Don't treat them like you did when they were kids
The most important thing for you not to do at this point is to treat them like you did when they were kids. They probably don't want you poking around in their business all the time, and they certainly don't need a curfew. On the other hand, they're adults now and they should act like it. Establish some ground rules that involve them helping around the house with cooking, cleaning and yard work. You're doing them a favor by letting them stay, so it's not OK if they spend all their free time lounging around or playing video games.
Should you charge rent?
When it comes to rent, utilities and food, this should be entirely based on what you think is fair. There is no ancient parent code that says you're a bad person if you charge your child rent. But if you choose not to, make sure you compensate with the aforementioned cooking, cleaning, etc. Giving them a full free ride is likely to keep them around longer than you really want.
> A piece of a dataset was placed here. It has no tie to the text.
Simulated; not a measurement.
{"formula": "Fe3Al2Si3", "space_group": "P-1", "property": "point defect", "of": {"defect": "As on Si's site", "site": ["Si", "2i", 0.4582, 0.587, 0.6521]}, "method": {"name": "HSE06 supercell at one k-point, with the atoms held where r²SCAN left them after a search in PBEsol, and corrected for its size", "program": "VASP 6.6.1, with our DFT code for the band gap and the permittivities, and pydefect 0.10.1 for the correction", "known_error": "Twenty donors' levels were 0.13 eV from measured ones on average, but the eight deeper than 0.1 eV were 0.3 off and the worst 1.2."}, "notes": ["Charges from +3 to −1 were calculated, in a supercell of 80 atoms whose images lie 9.9 Å apart. There, at one mean-value k-point, away from Γ, VASP relaxed 15 defect structures with PBEsol, and then, with r²SCAN, the best at each charge that the defect held. A relaxation stops, often at its first step in the second functional, once it is predicted to gain under 4 meV more in the first or 8 meV in the second, and that gain is counted. One that runs out of steps may have up to 50 meV left. The size correction (after Kumagai and Oba) uses a static permittivity of 37 to 49 by axis, from our DFT code's perturbation theory with r²SCAN. That functional gives this crystal a direct gap of only 0.43 eV, so the permittivity is a rough one, from a coarse k-mesh that avoids the points of high symmetry. Of three sites it is on the one that is lowest at a charge of +1, by 0.22 and 0.36 eV in PBEsol. Its other charges were started only there, and on another site its levels may differ.", "HSE06 may make the gap of a non-magnetic compound of Fe far too wide, as it does pyrite's by over 1 eV, so levels may lie nearer one edge or both than is given.", "The remaining notes are on the crystal's structure and ground state.", "In an intermetallic compound, boride, carbide or silicide of a transition metal, the gap in r²SCAN can be too wide as well as too narrow."], "caution": "Some of these results are doubtful; see the notes after them.", "structure": {"cell": {"a": 4.561, "b": 6.27, "c": 7.392, "alpha": 101.84, "beta": 106.79, "gamma": 100.59}, "sites": [["Fe", "2i", 0.0392, 0.2913, 0.4143], ["Fe", "2i", 0.1345, 0.3181, 0.0569], ["Fe", "2i", 0.3645, 0.028, 0.2328], ["Al", "2i", 0.0505, 0.6443, 0.272], ["Al", "2i", 0.4135, 0.6749, 0.0511], ["Si", "2i", 0.1802, 0.9771, 0.8876], ["Si", "2i", 0.2752, 0.0411, 0.5322], ["Si", "2i", 0.4582, 0.587, 0.6521]], "relaxed_in": "r²SCAN", "starting_structure": "a measured one from the Crystallography Open Database"}, "values": {"host_band_gap_eV": 1.0, "stable_charges": null, "transition_levels": null}, "ground_state": {"method": "r²SCAN", "program": "our DFT code", "energy_above_hull_meV_per_atom": 0, "magnetic_order": "none"}, "notes_on_the_results": {"notes": ["VASP then ran HSE06 on two of the defect's structures and on the perfect cell, with the atoms held. Those are the states that were stable in r²SCAN or might become so, and the hybrid hasn't tested any other charge. The valence-band top is the perfect cell's highest level, moved by r²SCAN's step from its k-point to the true top, and the gap of 1.0 eV is HSE06's by our DFT code.", "In a hybrid, at least one of this crystal's defects came out stable throughout the gap with its spin spread over many atoms. So the host's own atoms probably take moments in any cell that has spin, which then lies far too low beside those that were run without it. No charge or level here is settled.", "The defect seems to be neutral at every Fermi level, with no level found in the gap. No positive state was found to be stable in the gap. No negative state was found to be stable in the gap.", "Counting from the valence-band top, the study from r²SCAN's energies, in the same gap, has (+1/0) not settled.", "At a charge of 0, with one unpaired electron, it has 5 Fe at 2.29 to 2.51 Å, 1 Si at 2.52 Å and 1 Al at 2.81 Å, where Si had 5 Fe at 2.28 to 2.50 Å, 1 Si at 2.46 Å and 1 Al at 2.77 Å.", "At a charge of 0, HSE06 leaves a force of 0.7 eV/Å, net of any in the perfect cell, on an atom, so that state might gain up to some tenths of an eV by relaxing.", "Not every starting structure settled in the search for a distortion that traps an electron at a charge of +1, so a lower state at a charge of 0 may have been missed.", "In our runs such a defect very seldom keeps an odd electron at every Fermi level, so another stable charge and its level may well have been missed. Only the nearest neighbours are listed, so longer bonds may be left out."]}, "run_times": {"this_property": ["Our DFT code, r²SCAN single point (16 atoms, 60 k-points): 6 s on 4 vCPUs (AMD EPYC).", "Our DFT code, HSE06 single point with band energies (16 atoms, 96 k-points, bands at 4 k-points): 4.7 min on 16 vCPUs (Intel Xeon).", "Our DFT code, r²SCAN single point with band energies (16 atoms, 112 k-points, bands at 4 k-points): 5 s on 16 vCPUs (AMD EPYC).", "Our DFT code, r²SCAN DFPT permittivity and Born charges with their ground state (16 atoms, 45 k-points): 81 s on 16 vCPUs (AMD EPYC).", "Our DFT code, r²SCAN DFPT Γ-point phonons with their ground state (16 atoms, 45 k-points): 42 s on 16 vCPUs (Intel Xeon).", "pydefect, finite-size charge corrections, 15 runs: 2 to 3 s each on 4 vCPUs, summing to 32 s.", "Its runs, timed or not, include those on the perfect crystal, and the semilocal search for the defect's structures."]}}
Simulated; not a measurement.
{"formula": "Sr2YbReO6", "space_group": "Fm-3m", "property": "magnetic ground state among collinear orders", "method": {"name": "r²SCAN", "program": "dft", "known_error": "On compounds of Ce, Yb and the actinides in our tests, it told rightly whether a magnet has a net moment or is an antiferromagnet in 29 of 41, and gave moments to 30 of 43 that have no magnetic order."}, "notes": ["The moments are spins alone, and a site's is that within a sphere whose radius is about 0.4 of its atom's shortest bond. That holds only a third to three quarters of a 4d or 5d ion's spin.", "The polarisation is averaged over about 0.1 eV.", "A real form can lie above another if it is made at high pressure or temperature. DFT can also misrank two forms, as r²SCAN puts rutile above anatase, and hcp Co above bcc.", "r²SCAN binds trivalent Yb too weakly, by about 0.6 eV for each Yb atom beyond its usual error, and divalent YbCl₂ by 0.4, in our tests against measurement. It also puts Yb's filled 4f levels too high, which narrows the gap of a compound of divalent Yb or closes it.", "r²SCAN can give a metal moments that are too large, or that the real one lacks, and can choose the wrong order."], "caution": "Some of these results are doubtful; see the notes after them.", "structure": {"cell": {"a": 8.214}, "sites": [["Sr", "8c", 0.25, 0.25, 0.25], ["Yb", "4a", 0, 0, 0], ["Re", "4b", 0.5, 0.5, 0.5], ["O", "24e", 0.2645, 0, 0]], "relaxed_in": "r²SCAN", "starting_structure": "a calculated one from the Materials Project"}, "values": {"magnetic_order": "ferrimagnetic", "kind_of_order_is_decided_in_this_method": false, "net_moment_μB_per_formula_unit": 1.0, "magnetisation_T": 0.084, "site_moments_μB": {"Yb": -0.65, "Re": 0.76, "O": 0.02}, "spin_polarisation_at_fermi_level_percent": 100, "whole_band_gap_of_the_insulating_spin_eV": 1.21, "list_of_orders": [{"order": "the ground state's order (spins opposed in none of the Re–Re pairs at 5.81 Å and all of the Re–Yb pairs at 4.11 Å)", "energy_meV_per_magnetic_atom": 0}, {"order": "spins opposed in 2/3 of the Re–Re pairs at 5.81 Å and 2/3 of the Re–Yb pairs at 4.11 Å", "energy_meV_per_magnetic_atom": 10.8}, {"order": "spins opposed in 2/3 of the Re–Re pairs at 5.81 Å and 1/3 of the Re–Yb pairs at 4.11 Å", "energy_meV_per_magnetic_atom": 28}]}, "ground_state": {"method": "r²SCAN", "program": "dft", "energy_above_hull_meV_per_atom": 42}, "notes_on_the_results": {"notes": ["By their coarse meshes of k-points, the list's energies can be several meV off.", "The crystal lies 42 meV per atom above another structure of this formula, one built by analogy with a form of Sr₂CaReO₆, in space group P2_1/c.", "The magnetic order is undecided, since the lowest states are too close to rank with confidence. One of them has opposed spins and no net moment, and the values are for another. Spins are opposed in all of the Re–Yb pairs at 4.11 Å and in none of the Re–Re pairs at 5.81 Å.", "This is the lowest state found from 18 collinear starts. The list's distances and energies, per Yb or Re atom, are from rougher runs with fewer k-points, on one structure close to the final one. Some spins of a parallel start turned over by themselves, so there is no relaxed parallel state to compare with.", "The state that parallel spins led to gains 31 meV per Yb or Re atom on leaving the crystal's symmetry, under which the electrons share a degenerate level's orbitals equally. That comes from filling some of those orbitals rather than others, together with the distortion, and mostly from the filling if the atoms hardly move.", "A distortion to a lower symmetry strains the crystal by up to 0.2%, which is averaged out in the structure that is given.", "It is a half-metal, with its gap in the minority spin.", "Its bands and formation energy have no values with spin–orbit coupling, since the further runs for that didn't find the crystal's magnetic state again.", "The sizes of their spin moments in μB with the coupling, and in brackets without it, are: Yb 0.53 (0.65), Re 0.73 (0.76), net 1.06 (1.00) per formula unit.", "With an open 4f shell on Yb, the crystal may really have a gap: in our tests r²SCAN left none in NaYbS₂, to which HSE06 gave 2.2 eV.", "The ground state leaves out spin–orbit coupling, which is strong on Re, and can change or remove the moments, and with them the order and any gap."]}}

Should you give them a deadline?
The last thing you want is for your kids to get too comfortable back at home. Even if you love having them around, it hinders their own development to remain dependent on you for longer than is needful. Consider giving them a deadline as to when they should be stable enough to be back on their own. While there are certainly extenuating circumstances, refrain from enabling irresponsible behavior that could plague them the rest of their lives.
Acknowledge that it isn't easy
As much as you love your children, and vice versa, living together simply isn't going to always be rainbows and unicorns. Your kids are older now and more independent in their thinking. Their opinions likely differ from yours. The faster you recognize that, the easier it will become to get along together. Take the time to communicate with them about any expectations you might have, and listen to their expectations too. They're probably only a little more mature than when they left you the first time, so they're still going to make mistakes. Accept that, and allow it to help you become a more empathetic and loving parent.
The underlying thread in all of this is to make sure you have proper communication before and during your child's stay with you. Be open about what you expect in regards to finances, other help and how long the stay should be. Additionally, recognize that your child is an adult now and that things won't always be peachy. Enjoy the closeness, but don't forget the goal which is to help your child become his best self.